In July 2017, Governor Baker signed into law An Act to Ensure Safe Access to Marijuana, General Law Chapter 94G, which allows individuals over the age of 21 to lawfully operate marijuana establishments for retail, cultivation, manufacturing and testing. Over a year later, in November 2018, the first legal sale of recreational marijuana was made at a dispensary in Leicester. Today, more than 50 retail establishments have opened state-wide.
Even in its infancy, the retail marijuana industry has created a plethora of new business opportunities— not only for operators and cultivators, but for their landlords as well. If you are a landlord with real estate in a cannabis-zoned area, you are in a great position to negotiate a lucrative and favorable deal with an operator/tenant. However, the retail cannabis industry comes with a unique set of risks, that prudent landlords should take steps to shield themselves against.
From a business perspective, retail cannabis operations pose many risks. Landlords are wise to use their leverage to negotiate a lease that will help insulate them from these risks.
Indeed, cannabis operators have an uphill battle. Not only do they need to score properly zoned real estate, but they must successfully negotiate and accept a Host Community Agreement (“HCA”) with the municipality in which they are located. Since there are limited retail licenses in each municipality, obtaining an HCA is competitive and there are often multiple potential operators vying for the same license. Moreover, operators typically negotiate their tenancy before entering into an HCA, so there is always a possibility that the HCA will fall through after negotiating a lease. As such, it is wise to plan ahead for such events by negotiating a contingency plan in the lease.
Another risk is the tenant’s potential business failure. Retail cannabis operations require significant upfront capital, and many cannabis operators simply run out of money. Therefore, landlords should consider negotiating a right to terminate the lease in the event the tenant loses financing or has an inability to finance its operation.
The tenant/operator’s legal compliance presents another unique set of risks that should be considered by landlords, the most obvious being that marijuana is still illegal at the federal level. While it is legal in Massachusetts, operators must still comply with the terms of their HCA, and state laws, including extensive regulations promulgated by the Cannabis Control Commission of Massachusetts (“CCC”). Therefore, landlords should consider carving out provisions in the lease requiring the tenant to indemnify the landlord for liabilities associated with overall non-compliance with federal law, as well as non-compliance with the tenant’s CCC licenses or applicable law, or from the tenant’s failure to comply with its HCA or local permitting.

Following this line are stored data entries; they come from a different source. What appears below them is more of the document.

Calculated properties

DFT-r2SCAN run on low-density a-InGaZnO4 model with ρ = 4.75 g·cm⁻³, O atom (bonded to 2 In and 2 Zn; 3.92 Å from the defect) at interstitial H (charge -1; as a hydroxyl; nearest metals Zn at 2.5 Å, In at 2.9 Å, Ga at 3.3 Å, Ga at 3.4 Å and Zn at 3.6 Å) (remark: not checked against measurements; a learned potential made the glass; it may ionize in a larger cell; metals trap two of the electrons, and in HSE06 such forms are almost never as stable as charge +1; without the cell's charged background, about 0.2 eV higher per unit of positive charge; with the core hole its sign may differ) finished: O 1s binding energy shift without final-state effects, relative to the O average in the defect-free film = -0.40 eV, initial-state contribution to the O 1s binding energy shift, referenced to the same atom with no defect present = -0.25 eV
[DFT-r2SCAN] SrAgTeF [#129]: cell volume per atom = 22.8 Å^3/atom
[r²SCAN+rVV10] CrTe5 [P2/m]: cell volume per atom = 29.2 Å^3/atom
Calculated properties

Calculations on SrAcAlTiO₆ (F4̄3m) with HSE06 (remark: without LO-TO splitting) yield a maximum zone-center phonon frequency (no LO-TO splitting) of 802 cm^-1.
Calculations on EuIn₁₁Ge₆Te₃₅I (P1) with r2SCAN+rVV10 yield a theoretical band gap E_g of 0.3 eV.
With r2SCAN, we obtain for NdMo₆Sb₂Te₆ (R3̄) a ρ of 7.67 g/cc, a decomposition energy ΔE_d (compound minus competing phases) of 100 meV/atom and a DOS at the Fermi level of 0.33 per eV per atom.
Calculations on Zn₂GeTe₄ (I4̄) with r2SCANh yield a net magnetization of 0.0 μB per atom.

Q: What does r2SCAN+rVV10 give for hexagonal FrZnBi in #187?
A: The mean atomic volume is 39.2 Å3/atom.

Q: What does r²SCAN give for hexagonal LaRh3Sn2 in #183?
A: The width of the hyperbolic region is 0.00 eV and the mean interband ε″ (800–2500 nm) is 24.

Q: What does r2SCAN+rVV10 give for Rb3BiSe3 in P213?
A: The ΔHf is -1.12 eV per atom.

Task: estimate the r²SCAN result for tetragonal Sc4FeIn3 in #123.
Answer: volume scaling exponent of the magnetic moment 1.32 and hydrostatic bulk modulus 74.5 GPa

Task: estimate the r²SCAN result for orthorhombic Ba3Ca4Sn4 in #71.
Answer: conduction-band effective mass 0.38 mₑ

Task: estimate the r2SCAN+rVV10 result for monoclinic SnCl4·8H2O in #15.
Answer: ΔHf -1.12 eV per atom

Task: estimate the r²SCAN result for orthorhombic BaCu3In2 in #63.
Answer: average atomic basin volume of barium from Bader analysis 27.8 Å^3, average atomic basin volume of copper from Bader analysis 19.0 Å^3 and average atomic basin volume of indium from Bader analysis 22.6 Å^3

Q: What does r2SCAN+rVV10 give for CuSbS3 in R-3?
A: The ab-plane hole mass is 0.53 mₑ and the hole effective mass along the c axis is 25 mₑ.

Task: estimate the r2SCAN shifted to the HSE06 gap result for tetragonal Nb4Pt5Ge5 in #82.
Answer: index of refraction at 589 nm for light polarized perpendicular to the c-axis 5.95 and n (E ∥ c, λ = 589 nm) 5.83

Q: What does r²SCAN give for monoclinic MgAgAu2Zn in #11?
A: The principal component of the electric field gradient at the magnesium site is -0.36 ×10²¹ V/m², the asymmetry parameter η of the Mg EFG tensor is 0.63, the Mg quadrupolar coupling constant CQ (absolute value) is 1.74 MHz, the position of the highest-frequency peak in the magnesium NQR spectrum is 0.488 MHz, the principal component of the electric field gradient at the silver site is 6.27 ×10²¹ V/m² and the asymmetry parameter η of the Ag EFG tensor is 0.53.

Task: estimate the r2SCAN+rVV10 result for monoclinic C5H6NO7V3 in #4.
Answer: shear modulus G 11.5 GPa, modulus of elasticity 30.0 GPa, Poisson's ratio ν 0.30, D_calc 2.36 g cm⁻³, hydrostatic bulk modulus 18.9 GPa and universal elastic anisotropy (AU) 3.1

Q: What does r2SCAN+rVV10 give for rhombohedral Rb4Dy3NpS8 in #166?
A: The size of the spin moment μS per neptunium atom with spin-orbit interaction, neglecting 4f moments is 3.49 μ_B and the total spin magnetization (SOC included, 4f moments excluded) is 3.85 μB per formula unit.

Crystal, Symmetry, Functional, Remark, Energy of mixing from MgCN2 and BaCN2 in the R-3m structure [meV/atom]
MgBaC2N4, "P2/m, monoclinic", DFT-HSE06, doubtful: the cell and its end members may not have kept one structure, 109.6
Q: What does WC give for CdZnSe2 [P-4m2]?
A: The atomic volume is 25.1 Å^3/atom.

Q: What does r2SCAN give for YAuGe [P63mc]?
A: The atomic volume is 20.9 Å^3/atom.
When it is measured, the volume is 20.52 Å³/atom (diffraction).

Task: estimate the PET-OMAD-S (machine-learned potential) result for antifluorite Li2Te [Fm-3m, no. 225].
Answer: bulk modulus B0 28 GPa

Q: What does rVV10 give for B2 CoAl [Pm-3m] (-0.5% biaxial strain in the (001) plane)?
A: The DOS within ~0.2 eV of EF is 0.436 states/eV per atom, the average band velocity magnitude at EF is 2.798 10⁵ m/s, the direction-averaged Drude plasma frequency is 3.939 eV, the free-carrier plasma energy in the ab plane is 3.911 eV, the unscreened plasma frequency along c is 3.995 eV and the direction-averaged ρλ is 17.38 10⁻¹⁶ Ω m².

Q: What does MS2 give for cubic Na3Sb?
A: The harmonic average of the effective mass of holes over crystal directions is 0.260 m_0.

Task: estimate the PBE+D3 result for rock-salt LaSb [Fm-3m] (-2% biaxial strain in the (001) plane).
Answer: ρλ along the c-axis 90.65 10⁻¹⁶ Ω m²

Q: What does PBEsol give for AlBNAs [R3m, no. 160] (at 2 GPa)?
A: The atomic volume is 12.2 Å^3/atom.

Task: estimate the PBEsol result for ZnSe.
Answer: atomic volume 22.4 Å^3/atom
As measured, it has a volume of 22.55 Å³/atom (diffraction).

Task: estimate the PBEsol+D3(BJ) result for Hg2SeTe [P-4m2] (on the lattice of Cd2SeTe).
Answer: calculated energy band gap 0.00 eV

Task: estimate the LDA result for cubic Laves phase NaAu2.
Answer: DOS within ~0.2 eV of EF 0.228 states/eV per atom

Task: estimate the PBEsol result for ZnO (+2.25% uniaxial strain along [0001]).
Answer: vt (polycrystal) 2.679 km/s and elastic Debye temperature θD 394.1 K
Experiment gives unstrained ZnO (wurtzite, P63mc) a transverse speed of sound of 2945 m/s and a Debye temperature of 416 K (calorimetric, low-temperature limit).

Q: What does LDA give for anatase HfO2?
A: The calculated energy band gap is 4.32 eV.
When HfO2 (monoclinic, P21/c) is measured, the band gap is 5.7 eV.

DFT results

| formula | symmetry | case | functional | remark | ω$_{max}$(Γ) [cm-1] |
|---|---|---|---|---|---|
| ZrNbRu | I4mm | fixed TaNbRu cell | hybrid DFT (HSE06) | without LO-TO splitting | 306 |
| Ca$_{2}$Au$_{3}$Ga | Pmm2 | - | DFT (PBEsol) | without LO-TO splitting | 207 |
| Hf$_{2}$CAl | R3m | - | MACE-MPA-0 (machine-learned potential) | without LO-TO splitting | 456 |
| MoPd$_{6}$Zn | P4/mmm | - | MACE-MPA-0 (machine-learned potential) | without LO-TO splitting | 211 |
| Al$_{4}$AsSb$_{3}$ | R3m | - | DFT-LDA | without LO-TO splitting | 362 |
| PtIrGe$_{2}$ | Pmc2$_{1}$ | - | SevenNet-l3i5 (machine-learned potential) | without LO-TO splitting | 223 |
| Sr$_{2}$CuSi | Amm2 | - | MACE-MPA-0 (machine-learned potential) | without LO-TO splitting | 254 |
| ZnZrNi$_{2}$ | P4/mmm | - | DFT (r2SCAN) | without LO-TO splitting | 224 |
DFT results

| compound | system | functional | remark | core-level Mo 3d5/2 binding energy (from the Fermi level, calibrated to one measured line) [eV] | core-level Mo 3d5/2 binding-energy shift (relative to the substrate's own line) [eV] |
|---|---|---|---|---|---|
| pristine molybdenum (110) substrate | surface Mo atom (bonded to 10 Mo, and to C of the adsorbate; level with the adsorbate-free surface's top heavy atom) beside intact adsorbed imidazole, adsorbate coverage of 0.89 per nm² | RPBE ΔSCF on r2SCAN+rVV10 geometries | its lab check passed, but had no case like this | 227.65 | -0.24 |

Simulation summary

compound  space group  case  theory  mean density of states in a window of roughly ±0.2 eV centred on E_F [states/eV per atom]
TaIr₃Al₂ intermetallic  P4/mmm  -  DFT-LDA  0.268
ordered Sn₀.₅Ge₀.₅Se₂  C2/m  lattice fixed to that of SnPtSe₄  revTPSS  0.290
Zr₃Fe₂Cu intermetallic  P4/mmm  -  r2SCAN meta-GGA  0.558
Ti₂TaCu₃ intermetallic  Cmmm  lattice fixed to that of Ti₂TaAl₃  DFT (PBEsol)  1.048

First-principles data

Sr5Nb5O17 (space group Pnnm) was studied in r2SCAN, from the Fermi surface, where its average unscreened plasma frequency equals 1.41 eV.

InZr2N MAX phase was studied in r2SCAN, from the Fermi surface, where its average unscreened plasma frequency equals 3.70 eV.

TlHfTe2 (space group P-3m1) was studied in r2SCAN+rVV10, from the Fermi surface, where its average unscreened plasma frequency equals 3.76 eV.

Within r2SCAN+rVV10, from the Fermi surface, intermetallic Rh4In3Ga (space group Im-3m) is found to have an average unscreened plasma frequency of 4.88 eV.

Within r2SCAN, from the Fermi surface, the platinum germanide Pt5Ge (space group C2/m) is found to have an average unscreened plasma frequency of 3.06 eV.

Within r2SCAN, from the Fermi surface, the nickel gallium arsenide Ni6GaAs (space group P4/mmm) is found to have an average unscreened plasma frequency of 2.14 eV.

intermetallic Ti3Ag (space group P4/nmm) was studied in r2SCAN, from the Fermi surface, where its average unscreened plasma frequency equals 3.60 eV.

the iron aluminum silicide FeAlSi (space group P4mm) was studied in r2SCAN, from the Fermi surface, where its average unscreened plasma frequency equals 3.71 eV.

Computed values

MoSiC₂ (No. 156), (112̄0) surface plane, 9.3 Å slab by MACE-MPA-0 (machine-learned potential) => surface energy σ 2.08 J m⁻²
Al₄As₃Sb (No. 160), (112̄0) surface plane, 8.3 Å slab by DFT (PBE) => surface energy σ 0.59 J m⁻²
MgSiN₂ (No. 156), (112̄0) surface plane, 4.7 Å slab by SevenNet-0 (machine-learned potential) => surface energy σ 1.20 J m⁻²
Sb₄SeTe₅ (No. 12), (010) surface plane, 4.2 Å slab by r2SCAN meta-GGA (remark: doubtful: it includes the strain energy of another functional's geometry) => surface energy σ 0.15 J m⁻²
Ga₅PAs₂Sb₂ (No. 44), (100) surface plane, 4.2 Å slab by BLYP (remark: doubtful: it includes the strain energy of another functional's geometry) => surface energy σ 0.27 J m⁻²
CoCuAl₂ (No. 31), (100) surface plane, 8.2 Å slab by EAM (force field) => surface energy σ 1.30 J m⁻²
TiAg (No. 129), (110) surface plane, 6.0 Å slab by SevenNet-l3i5 (machine-learned potential) => surface energy σ 1.22 J m⁻²
Mn (Fm-3m), (110) surface, 13.5 Å film by r2SCAN meta-GGA (remark: doubtful) => surface energy σ 3.30 J m⁻²
In₂O₃ (No. 12), (100) surface plane, 12.9 Å slab by DFT-LDA (remark: doubtful: it includes the strain energy of another functional's geometry) => surface energy σ 0.84 J m⁻²
MgPb (No. 51), (100) surface plane, 16.0 Å slab by r2SCAN meta-GGA (remark: doubtful: it includes the strain energy of another functional's geometry) => surface energy σ 0.35 J m⁻²
AlBAs₂ (No. 160), (112̄0) surface plane, 9.1 Å slab by PET-OMAD-S (machine-learned potential) => surface energy σ 0.61 J m⁻²
RbSO₂F (No. 11), (001) surface plane, 20.4 Å slab by PBE+D3(BJ) (remark: doubtful: it includes the strain energy of another functional's geometry) => surface energy σ 0.17 J m⁻²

DFT results

crystal & space group & theory & remark & result \\
\hline
tetragonal Cs2SnCl3I & I4mm & DFT-r2SCAN & - & orientationally averaged effective hole mass (harmonic average) 0.248 m₀ \\
tetragonal MgCd4S5 & I-4 & PBEsol+D3(BJ) & - & orientationally averaged effective hole mass (harmonic average) 0.380 m₀ \\
orthorhombic Sc2AlN3 & Pmmn & DFT-PBEsol & - & orientationally averaged effective hole mass (harmonic average) 0.397 m₀; G_VRH 159.9 GPa; Hill-averaged Young's modulus 387.6 GPa; polycrystalline Poisson's ratio ν (Hill average) 0.212; longitudinal wave velocity of the polycrystalline aggregate 10.11 km s⁻¹ \\
SrZrO2S & P4mm & rSCAN & - & orientationally averaged effective hole mass (harmonic average) 1.065 m₀ \\
monoclinic Pt2SnSiS2 & P21 & DFT-PBEsol & - & orientationally averaged effective hole mass (harmonic average) 0.360 m₀; G_VRH 72.61 GPa; Hill-averaged Young's modulus 186.8 GPa; maximum zone-centre phonon frequency ω_max of the modelled cell 377.7 1/cm; formation energy referenced to the Pca21 phases of PtSiS and PtSnS 44.73 meV per atom; polycrystalline Poisson's ratio ν (Hill average) 0.286 \\
orthorhombic MgSc2O4 & Cmcm & TASK & doubtful & orientationally averaged effective hole mass (harmonic average) 1.159 m₀ \\
monoclinic Cs4Ca2Te3S & Cm & DFT-PBEsol & - & orientationally averaged effective hole mass (harmonic average) 1.086 m₀; maximum zone-centre phonon frequency ω_max of the modelled cell 278.3 1/cm; formation energy referenced to the Ibam phases of Cs2CaTe2 and Cs2CaS2 3.630 meV per atom \\
trigonal NaIrS2 & P3m1 & PBEsol+SOC & - & orientationally averaged effective hole mass (harmonic average) 1.034 m₀ \\
cubic Cs2SrPbCl6 & Fm-3m & DFT-PBEsol & doubtful: two programs disagree under PBEsol & orientationally averaged effective hole mass (harmonic average) 0.761 m₀ \\
orthorhombic BaMgC4 & Cmmm & DFT (LDA) & doubtful & orientationally averaged effective hole mass (harmonic average) 1.311 m₀ \\
CsScGeBr6 & P312 & DFT-r2SCAN & doubtful & orientationally averaged effective hole mass (harmonic average) 5.898 m₀ \\
trigonal SrInO6I & P312 & DFT-PBEsol & - & orientationally averaged effective hole mass (harmonic average) 4.507 m₀; G_VRH 39.71 GPa; Hill-averaged Young's modulus 103.5 GPa; elastic modulus C11 188.5 GPa; elastic modulus C12 99.52 GPa \\
hexagonal NaIF2 & P63/mmc & DFT-r2SCAN & - & orientationally averaged effective hole mass (harmonic average) 0.837 m₀ \\
trigonal Tl2AgIrCl6 & P-3m1 & DFT-r2SCAN & - & orientationally averaged effective hole mass (harmonic average) 1.934 m₀ \\
tetragonal Ba4ZnO5 & I4 & AK13 & - & orientationally averaged effective hole mass (harmonic average) 1.698 m₀ \\
monoclinic Pb3ZnTe4 & C2/m & DFT-r2SCAN & doubtful: the gap is so narrow that the bands may be inverted & orientationally averaged effective hole mass (harmonic average) 0.148 m₀ \\
orthorhombic SbAsS3 & Pmn21 & rVV10 & - & orientationally averaged effective hole mass (harmonic average) 2.283 m₀ \\
tetragonal BaIn2Te4 & P4/nbm & DFT-PBEsol & - & orientationally averaged effective hole mass (harmonic average) 0.271 m₀; G_VRH 12.96 GPa; Hill-averaged Young's modulus 32.68 GPa; elastic modulus C11 36.55 GPa; elastic modulus C12 14.01 GPa \\
monoclinic Rb2AuCuSe2 & C2/m & DFT (LDA) & - & orientationally averaged effective hole mass (harmonic average) 0.353 m₀ \\
FrAuSe & Cmcm & MS1 & doubtful & orientationally averaged effective hole mass (harmonic average) 0.269 m₀ \\
orthorhombic LuY2N3 & Imm2 & DFT-r2SCAN & - & orientationally averaged effective hole mass (harmonic average) 1.488 m₀ \\
MgTl2ZnF6 & Fm-3m & DFT-r2SCAN & doubtful & orientationally averaged effective hole mass (harmonic average) 1.724 m₀ \\
monoclinic NaNb3O8 & C2/c & DFT-PBEsol & doubtful & orientationally averaged effective hole mass (harmonic average) 3.023 m₀ \\
Mg6S5Te & Cm & vdW-DF2 & - & orientationally averaged effective hole mass (harmonic average) 0.554 m₀ \\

Additionally, there are security concerns inherent to retail cannabis operations, as they are high-demand and cash-heavy businesses. To help protect themselves from potential liability, landlords should resist making any warranty regarding the safety and security of the building’s tenants. Additionally, landlords may wish to include lease language requiring the tenant to adhere to safety protocols, as well as a disclaimer that the landlord will not be held responsible for the admission of any person into the building or for any resulting criminal acts.
In addition to addressing a unique set of risks, cannabis landlords have a unique potential for reward. In part, this stems from a heightened negotiating power due to the limited supply of cannabis-zoned real estate. Also, landlords may seek increased compensation from tenants due to the risks set forth above. Overall, landlords can leverage favorable lease terms, starting with rent. Landlords should wisely negotiate the rent, from the months leading up to the opening of the retail store and throughout the life of the lease. Keep in mind that operators are signing a 5-year HCA, so the lease should be at least that long.
A landlord’s potential profit does not have to stop at collecting rent. Many landlords negotiate a percentage of the profits from the retail business.
The retail marijuana business presents a lucrative business opportunity for landlords of cannabis-zoned real estate. The more thoughtful, careful, and strategic a landlord is in drafting their lease, the more they stand to profit, and the better they can insulate themselves from the risks of this emerging industry.